Das Land des Lächelns

Franz Lehár’s “Das Land des Lächelns” is one of the best-known operettas of all time. For this new production Piotr Beczala, a world star who cultivates the tradition of the famous Tauber style like no other, returned to the Opernhaus Zürich as Sou-Chong. He has an equal partner in Julia Kleiter, who played the role of Lisa. Fabio Luisi and Andreas Homoki also know that the genre of operetta requires particular care – which is why they have assumed personal responsibility for this production. Homoki lets the plot take place in a Paris Variététheater from the 1920s, complete with show staircase and heavy curtains. To emphasize the operatic elements, he purged the piece, cutting several secondary roles and shortening dialogues. “Julia Kleiter as Lisa and Piotr Beczala as Sou-Chong – unhappy lovers, but vocally a dream couple!”  SRF

Andris Nelsons conducts Dvorak

When Nelsons steps up to the podium of the Gewandhausorchester in March 2018 as its new musical director, Leipzig will indeed undergo a makeover. Apart from Felix Mendelssohn, his famous predecessor, he is the youngest conductor in the history of the orchestra beingthen only 37 years old. In this program Nelsons focuses on Dvorák – the “Otello” overture is followed by extracts from his opera Rusalka. Nelsons’ spouse, Kristine Opolais, takes over the arias of the title role, which she has already performed at the New York Met and the Bavarian State Opera. The fact that Nelsons also selected Dvorák’s 9th “From The New World” can be seen as a programmatic omen: Nelsons and the Gewandhausorchester now enter new territory, so to speak, on a joint musical journey.

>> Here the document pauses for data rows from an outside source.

Relaxed point defects in Ga4SSe3 (Cm)

Each is one defect in a periodic cell, named by the atoms that it adds and removes. Nearby atoms may have rearranged, and its site needn't be the most stable one. Unless it was free, the lattice is the bulk crystal's, which may come from another functional.

Se in place of one Ga atom (Ga23S6Se19, charge -3), loosely relaxed in r2SCAN+rVV10:
48
Lattice="-4.2891 3.711 -7.9879 2.1379 -7.4219 -7.9843 -8.565 -3.711 7.9806" pbc="T T T"
Ga -1.827 -3.694 -14.683
Se -5.257 -5.553 -10.57
Se -2.182 -3.719 -10.363
Se -5.381 -1.871 -10.29
Ga -7.545 -5.603 -9.697
Ga -1.079 -5.584 -9.193
Ga -4.265 0.016 -9.171
Ga -4.332 -3.774 -9.138
Se -7.718 -5.967 -7.493
Ga -1.055 -5.54 -6.772
Ga -1.095 -1.878 -6.825
Ga -4.267 0.029 -6.753
Ga -4.374 -7.201 -6.685
Ga -4.322 -3.829 -6.684
Ga -7.609 -1.936 -6.669
S -2.105 -3.702 -5.81
Se 1.141 -5.562 -5.683
Se -5.365 -1.844 -5.655
Se -5.393 1.855 -5.651
Se -2.118 -7.419 -5.632
Se -2.121 -0.056 -5.647
Se -5.122 -5.5 -5.253
S -8.796 -7.853 -5.175
Se -8.655 -3.471 -5.232
S -4.303 -7.345 -2.416
Se -7.481 -5.58 -2.367
Se -4.271 -3.694 -2.359
Se -1.066 -1.847 -2.381
Se -7.423 -9.299 -2.264
Se -7.503 -1.792 -2.264
S -10.732 -3.712 -2.237
S -4.292 0.014 -2.216
Ga -6.284 -7.413 -1.152
Ga -3.279 -5.638 -1.15
Ga -9.666 -5.542 -1.244
Ga -6.428 -3.707 -1.199
Ga -9.746 -1.787 -1.193
Ga -3.216 -1.81 -1.205
Ga -6.426 0.118 -1.14
Ga -6.426 -3.679 1.214
Ga -3.218 -1.856 1.196
Ga -6.194 -7.403 1.291
Ga -9.779 -1.585 1.26
S -4.305 -3.652 2.184
Se -7.531 -5.563 2.303
Se -7.535 -1.785 2.289
Se -6.489 -3.849 5.266
Ga -8.403 -3.753 6.826

Se in place of one Ga atom (Ga23S6Se19, charge -5), loosely relaxed in r2SCAN+rVV10:
48
Lattice="-4.2891 3.711 -7.9879 2.1379 -7.4219 -7.9843 -8.565 -3.711 7.9806" pbc="T T T"
Ga -2.01 -3.773 -14.674
Se -5.157 -5.57 -10.693
Se -5.163 -1.842 -10.654
Se -2.064 -3.714 -10.292
Ga -7.42 -5.392 -9.808
Ga -4.298 -3.703 -9.28
Ga -4.232 -0.06 -9.281
Ga -0.924 -5.579 -9.136
Se -7.36 -5.263 -7.532
Ga -5.243 -4.022 -7.032
Ga -8.031 -1.988 -6.858
Ga -4.371 -0.23 -6.871
Ga -1.06 -1.954 -6.775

The Three Lives of Clara Schumann

Clara Schumann’s life story has become a legend. Her austere childhood, her extraordinary talent as a pianist, her early love for the composer Robert Schumann, which she imposed on her father, and the upbringing of seven children provide enough material for myths and clichés. But who really was Clara Schumann? The documentary “The Three Lives of Clara Schumann” approaches her personality from different angles – through her letters and diaries, through her compositions, and through musicians who have intensively studied her – as interpreters of her music, as seekers in her biography, as time travellers.